Is every subgroup of the product of two cyclic groups is again a product of two cyclic groups?

Well, this is my question.

Is every subgroup of the product of two cyclic groups is again a product of two cyclic groups (maybe one being trivial)?

Thanks!

Solution 1:

Yes. Assume first that $a,b$ in $C_a\oplus C_b$ are prime powers of the same prime $p$. Then any subgroup $H$ of it is the direct sum of finitely many cyclic $p$-groups. If there are $n$ summands, then there are $p^n-1$ elements of order $p$ in $H$. As there are only $p^2-1$ elements of order $p$ in $G$, we see that there are at most two summands.

Now for the general finite case, we can split cyclic groups of composite orders into their prime power components, see that there are (at most) two summands per prime in $H$, and combine coprime summands again to finally obtain two summands for $H$ itself.

The above works only for the finite case. To cover all cases, we should especially cover the case $G=\mathbb Z\oplus \mathbb Z$. But once we have that case, we immediately get the result also for the general case: If $G$ is abelean with at most two generators, it is a quotient of $\mathbb Z\oplus\mathbb Z$. A subgroup $H\le G$ maps to a subgroup of $\mathbb Z\oplus\mathbb Z$ under the canonical projection, hence is 8as we will see in a moment) generated by at most two elements, hence $H$ itself is generated by at most two elements (obtained from preimages of the generators in the quotient).

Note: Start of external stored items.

Formula, Space group, System, Method, Remark, Result
a-InGaZnO (In:Ga:Zn = 2:2:1), -, "O atom (bonded to 1 In, 1 Ga and 1 Zn; 3.89 Å from the defect) at interstitial H (charge +1; as a hydroxyl; nearest metals Ga at 2.4 Å, In at 2.5 Å, Ga at 2.5 Å, Zn at 2.6 Å and Ga at 2.9 Å)", DFT-r2SCAN, such values missed their lab check; a learned potential made the glass, ¹⁷O quadrupole coupling C_Q (eQV_zz/h) 3.77 MHz; EFG tensor asymmetry 0.69
IGZO, P2/m, "O-H pair (O_i–H_i), Ga and Zn ordered in rows, charge 0, spin 1/2, about C1 symmetry, nucleus: In with 6 O at 2.16 to 2.24 Å, 5.07 Å from the atom with the most spin", r²SCAN on HSE06 geometries, this charge is never the stable one; the isotropic part lacks core polarization, indium-115 isotropic HFC constant -6.59 MHz; anisotropic ¹¹⁵In hyperfine interaction constant b (A∥ = a + 2b) -0.13 MHz
amorphous In-Ga-Zn oxide (In:Ga:Zn = 1:4:1), -, "Ga atom (bonded to 6 O; 2.55 Å from the defect) at an O vacancy holding two H (charge +2; as one H on metal and a hydroxyl; the missing O was bonded to 1 In and 2 Ga; nearest metals Ga at 1.6 Å, Ga at 2.0 Å, In at 2.6 Å, Ga at 3.2 Å and Ga at 3.3 Å)", LAK on r²SCAN geometries, such values missed their lab check; a learned potential made the glass, C_Q(⁷¹Ga) 23.2 MHz
"W(NtBu)2(NMe2)2 adsorbed on chlorinated monoclinic HfO2(-111), with 2.3 terminal Cl and 6.9 bridging Cl per nm²", -, "adsorbed as the whole molecule, 0.57 per square nanometre", r²SCAN+rVV10, not checked against measurements, adsorption energy (negative if bound) -0.83 eV
amorphous Ga-Zn-O with Ga:Zn = 1:2, -, "Zn atom (bonded to 4 O; 3.04 Å from the defect) at an O vacancy holding one H (charge +1; as H on metal; the missing O was bonded to 1 Ga and 3 Zn; nearest metals Ga at 1.8 Å, Zn at 1.9 Å, Zn at 2.4 Å, Zn at 3.0 Å and Zn at 3.2 Å)", HSE06 on r²SCAN geometries, such values missed their lab check; a learned potential made the glass, QCC C_Q for Zn-67 -28.0 MHz
gas-phase dissociative ionization e⁻ + InH2(OEt) → InH2⁺ + OEt + 2 e⁻, -, -, PBE0-D3(BJ)//ωB97X-D3(BJ), not checked against measurements; a structure keeps a stray imaginary mode, "Eth (thermochemical, 0 K) 9.82 eV"
(101)-oriented alpha-cristobalite SiO2 with 4.9 Q3 Si-OH surface sites per nm², -, "band of the O-H stretch of hydrogen-bonded OH bonded to Mo and Si (one mode per cell) at the reacting site after the step Mo(CO)6 → Mo(CO)5* + CO, 1.6 nm² surface cell", DFT-PBEsol, such values missed their lab check in r2SCAN+rVV10; the product may have lower forms, harmonic frequency 3267 cm^-1
gaseous GaCl(NMe3), -, name: chloro(trimethylamine)gallium, ωB97M-V//ωB97X-D3(BJ), more diffuse functions might bind the anion more; the ion is at best metastable, proportion of Ga 4p character in the extra electron's orbital in the optimised anion structure 92 %; weight of the relaxed anion's excess-electron orbital outside the span of the occupied free-atom shells 4 %; root-mean-square (RMS) radius of the orbital occupied by the extra electron in the geometry-optimized anion 2.8 angstrom
the reaction CNH* → NH* + C* on Si-terminated PtSi(011) (axes b < a < c), -, -, harmonic transition-state theory on r²SCAN+rVV10//rev-vdW-DF2, the same calculation in rev-vdW-DF2 missed its lab check on barriers; the surface itself rearranges, log₁₀ of the forward rate constant kf (s⁻¹) at 200 °C -13.3; log₁₀ of the forward rate constant kf (s⁻¹) at 300 °C -9.0; log₁₀ of the forward rate constant kf (s⁻¹) at 400 °C -6.0; base-10 logarithm of the per-site reverse rate constant in s⁻¹ at 300 °C and unit coverages -0.7
decomposition of adsorbed Ru(PF2)(PF3)2 to adsorbed Ru(PF2)(PF3) and adsorbed PF3 on the Ru(0001) surface, -, -, rev-vdW-DF2, this method puts whole depositions too far uphill, "reaction energy E_rxn, non-interacting separate adsorbates -0.26 eV"
"substrate-free ZrO2 film with a thickness of 6 cation layers, cut parallel to the (001) plane of the polar Pca21 crystal", -, "polar axis c, with 2 × (OH⁻ added on the positive face and H⁺ added on the negative face) per 27 Å² cell, faces named by its polarization as cut", r²SCAN+rVV10, "not checked against measurements; the film left that phase as it relaxed, and what it became depends on the search", average bond distance in metal layer 1 counting from the positively polarised surface 2.124 angstrom; average bond distance in metal layer 2 counting from the positively polarised surface 2.139 angstrom; average bond distance in metal layer 3 counting from the positively polarised surface 2.142 angstrom; average bond distance in metal layer 4 counting from the positively polarised surface 2.142 angstrom; average bond distance in metal layer 5 counting from the positively polarised surface 2.139 angstrom; average bond distance in metal layer 6 counting from the positively polarised surface 2.124 angstrom
monoclinic gallium oxide, -, "substitutional P impurity at the O site, charge -1, on the O site with 3 Ga at 1.84 to 1.94 Å, atom: P with 5 Ga at 2.19 to 2.72 Å and 4 O at 2.82 Å, part of the defect", r²SCAN ΔSCF, "such values missed their lab check, which had only other elements", P 2p BE shift referenced to the phosphorus-on-gallium defect with charge +2 -7.98 eV; P 2p initial-state CLS vs. P_Ga (q = +2) -6.72 eV; P 2p XPS shift due to final-state effects (referenced to phosphorus substituting for gallium in the +2 charge state) -1.26 eV
"TiSi2(001) (Strukturbericht C54, clean surface)", -, "W atom (in F4W; bonded to 4 F, and to 2 Si of the surface) of reacted WF6 (split into F4W (on Si and Ti), F (on Si and Ti) and F (on Ti)), coverage = 0.64/nm2", r²SCAN+rVV10, "the thin slab distorts; the surface is metastable, as it has a lower form; other products may be lower", shortest W–F bond 1.88 angstrom; longest W–F bond 2.03 angstrom; shortest W–Si_surf bond distance 2.49 angstrom; longest W–Si bond length to the surface 2.52 angstrom; z − z(top heavy atom of the adsorbate-free surface) 1.9 angstrom
"SiH2(NEt2)2 adsorbed on bare cubic TaN(100), distorted", -, "adsorbed as the whole molecule, 0.65 per square nanometre", r²SCAN+rVV10, "the thin slab distorts; the surface is metastable, as it has a lower form", "energy cost of deforming the surface to its adsorbed geometry 0.49 eV; E_def(adsorbate) 2.45 eV; interaction energy (E_int) of the distorted fragments, adsorbate and surface -5.93 eV; nonlocal dispersion component of E_ads -1.12 eV"
nickel monoaluminide, Pm-3m, "uniaxial tension along [100] superimposed on a constant hydrostatic pressure of 8 GPa, other stress components relaxed, stress and strain relative to the hydrostatic state", DFT-PBEsol, past the first instability in r2SCAN, true axial stress σt under 70% tensile strain 49.3 GPa
the gas-phase reaction Ge(NEtMe)2 → GeH(NEtMe) + MeN=CHMe, -, -, transition-state theory on CCSD(T)//PBE0-D3(BJ), not checked against measurements, lg(k∞/s⁻¹) at T = 200 °C -3.4; lg(k∞/s⁻¹) at T = 300 °C -0.3; lg(k∞/s⁻¹) at T = 400 °C 1.8
Al2Y, Fd-3m, -, RPBE + defect scattering theory, not checked against measurements; this defect holds the excess only above a site fraction of about 1e-11 at 400 °C, "Δρ0 per at.% excess Y, Y_Al antisite-compensated, dilute limit 49.1 μΩ-cm"
gaseous nitrogen trifluoride (NF3), -, "N atom (bonded to 3 F), single molecule in vacuum", RPBE ΔSCF on r²SCAN+rVV10 geometries, -, N 1s core-electron binding energy (CEBE) relative to vacuum after calibration to a single measured line 413.88 eV; nitrogen 1s core-electron binding energy shift (ΔCEBE) from N bonded to 3 H in gaseous NH3 8.36 eV
interstitial O in amorphous Ga-Zn-O with an Ga/Zn atomic ratio of 2/1, -, "charge -2, as an oxide ion, with O bonded to Zn at 1.93 Å, Zn at 1.96 Å, Ga at 2.04 Å, Zn at 2.09 Å", DFT-r2SCAN, a learned potential made the glass, highest harmonic wavenumber of the defect with the host atoms frozen 577 cm^-1; QTAIM charge of that O atom -1.30 e
I loss from SiCl2I2* to give SiCl2I* and I* on the Si-terminated (210) facet of TiSi (axis convention b < c < a), -, -, rev-vdW-DF2, "this method missed its lab check; the barrier may be too low, as DFT didn't follow the whole path; it probably has a faster way to split", "transition-state level on the energy profile, with the gas-phase reactant as zero -2.04 eV"
B1 hafnium nitride, -, structure optimized with r2SCAN, r²SCAN+SOC, -, "specific Sharvin conductance, (001) plane 1.03 ×10¹⁵ S/m²; specific Sharvin conductance, (110) plane 1.12 ×10¹⁵ S/m²; specific Sharvin conductance, (111) plane 1.16 ×10¹⁵ S/m²"
bixbyite scandium oxide, -, substitutional F impurity at the O site, DFT-r2SCAN, "this charge state isn't settled; may be far off, from a poor partition", Bader charge on F for defect charge state q = +1 -0.84 e; Bader charge on F for defect charge state q = -1 -0.85 e
the gas-phase reaction [MoCl4]2 → 2 MoCl4, -, -, a collision-limit estimate on CCSD(T)//PBE0-D3(BJ), not checked against measurements; a ground state's spin is unsure, "log10(k∞,max/s⁻¹) at 200 °C 12.2"
gas-phase dissociative electron attachment e⁻ + nBuNH2 → CH3CH2CH2CHNH2⁻ + H, -, parent molecule: butylamine, PBE0-D3(BJ)//ωB97X-D3(BJ), not checked against measurements, "Eth (thermochemical, 0 K) 4.17 eV"
diamond cubic silicon, -, "Fe-Ga pair (Fe_i–Ga_Si), charge 0, spin 3/2, about C3v symmetry, nucleus: Fe with 9 Si at 2.44 to 2.80 Å and 1 Ga at 2.49 Å, part of the defect and with the most spin", r²SCAN on HSE06 geometries, "transition-metal guests' couplings missed their lab check; the orbital term is left out, and may be large", isotropic ⁵⁷Fe hyperfine coupling constant A_iso -10.0 MHz; iron-57 axial hyperfine constant (A∥ − A_iso)/2 2.62 MHz
second saddle point on the path by which water cleaves the Si–O bond of the SiO2 model compound Si(OH)3-OSi(OH)3 in aqueous solution, -, "no further explicit waters, etchant at 1 mol/L, associative path; at this point: Si-O breaks and H transfer", ωB97M-V/SMD//B3LYP-D4, -, Si–O(leaving group) Wiberg bond index 0.22; partial charge on the central Si from IAO population analysis 1.92 e; IAO charge on the leaving O -1.09 e
the gas-phase reaction Cu(acac)2 + HF → CuF(acac) + Hacac, -, acac: acetylacetonato, PBE0-D3(BJ), -, imaginary frequency of the transition state (absolute value) 86 cm^-1; breaking F-H bond length in the transition state 1.003 angstrom; breaking Cu-O bond length in the transition state 2.409 angstrom; O-H distance of the forming bond at the TS 1.406 angstrom; Cu-F distance of the forming bond at the TS 2.126 angstrom
insertion TaCl5(g) + SiCl2(g) → Ta(SiCl3)Cl4(g), -, -, ωB97X-D3(BJ), -, Hirshfeld charge on Ta in the product 0.47 e; Hirshfeld charge on Si in the product 0.20 e
SiHCl3 adsorbed on the Si-terminated Mo3Si(110) surface, -, -, rev-vdW-DF2, -, ΔZPE of adsorption -0.01 eV; total net Bader charge summed over the adsorbate atoms -0.04 e; ΔΦ upon adsorption (1 adsorbate per 1.35 nm²) -0.12 eV; maximum harmonic vibrational wavenumber of the adsorbate 2075 cm^-1
amorphous Ga-Zn-O with Ga:Zn = 1:5, -, "Zn atom (bonded to 3 O; to 4 O without the defect; 2.69 Å from the defect) at an O vacancy (charge +2; the missing O was bonded to 1 Ga and 3 Zn; nearest metals Zn at 2.3 Å, Zn at 2.4 Å, Ga at 2.7 Å, Zn at 2.7 Å and Zn at 3.2 Å)", DFT-r2SCAN, such values missed their lab check; a learned potential made the glass, QCC C_Q for Zn-67 51.3 MHz; EFG tensor asymmetry 0.38
amorphous Ta2O5 film surface with an areal OH density of 4.7/nm², -, "reaction Ru(tmm)(CO)3 → Ru(tmm)(CO)2* + CO (Ru(tmm)(CO)3 = tricarbonyl(trimethylenemethane)ruthenium) at a full inhibitor layer of acetic acid (bound by AcOH + OH* → C2H3O2* + H2O; 3.9 per nm²), less one molecule per cell,, surface cell area 1.27 nm², p = 10 Pa", transition-state theory on optB88-vdW//r²SCAN+rVV10, "not checked against measurements; from a constrained structure, not a true saddle; one patch of a glass that a learned potential made; the slab has a lower form; with estimated vibrations", "log k (base 10, k in s⁻¹) for the surface reaction from the adsorbed state at 250 °C -5.8"
isolated Na⁰–Tl⁰ atom pair, -, "most stable electronic state found, E = 0 for the dissociated atoms", scalar-relativistic r²SCAN, "not checked against measurements; lacks spin-orbit coupling, which matters here", V(r = 2.6 Å) -0.297 eV; V(r = 2.8 Å) -0.487 eV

Let $H\le\mathbb Z\oplus\mathbb Z$. If $H=0$ we are done. Otherwise let $(a,b)\in H$ be any nonzero element. Then $f\colon H\to\mathbb Z$, $(x,y)\mapsto ay-bx$ has nontrivial kernel and some $k\mathbb Z$ with $k\ge 0$ as image. If $k=0$, the homomorphism $H\to\mathbb Z$, $(x,y)\mapsto ax+by$ is injective (we have $ay-bx=0$ from $k=0$, hence $ax+by=0$ implies $(a^2+b^2)x=(a^2x+aby)+(b^2x-aby)=0$, hence $x=0$ and similary $y=0$); the $H$ is infinite cyclic or zero. And if $k>0$, pick $(c,d)\in H$ with $f(c,d)=k$. Then $g\colon H\to\mathbb Z$, $(x,y)\mapsto (ax+by)-\frac{f(x,y)}k(ac+bd)$ is a homomoprhism with $\langle(c,d)\rangle$ as kernel and an infinite cyclic subgrup of $\mathbb Z$ as image, which shows that $H\cong \mathbb Z\oplus\mathbb Z$.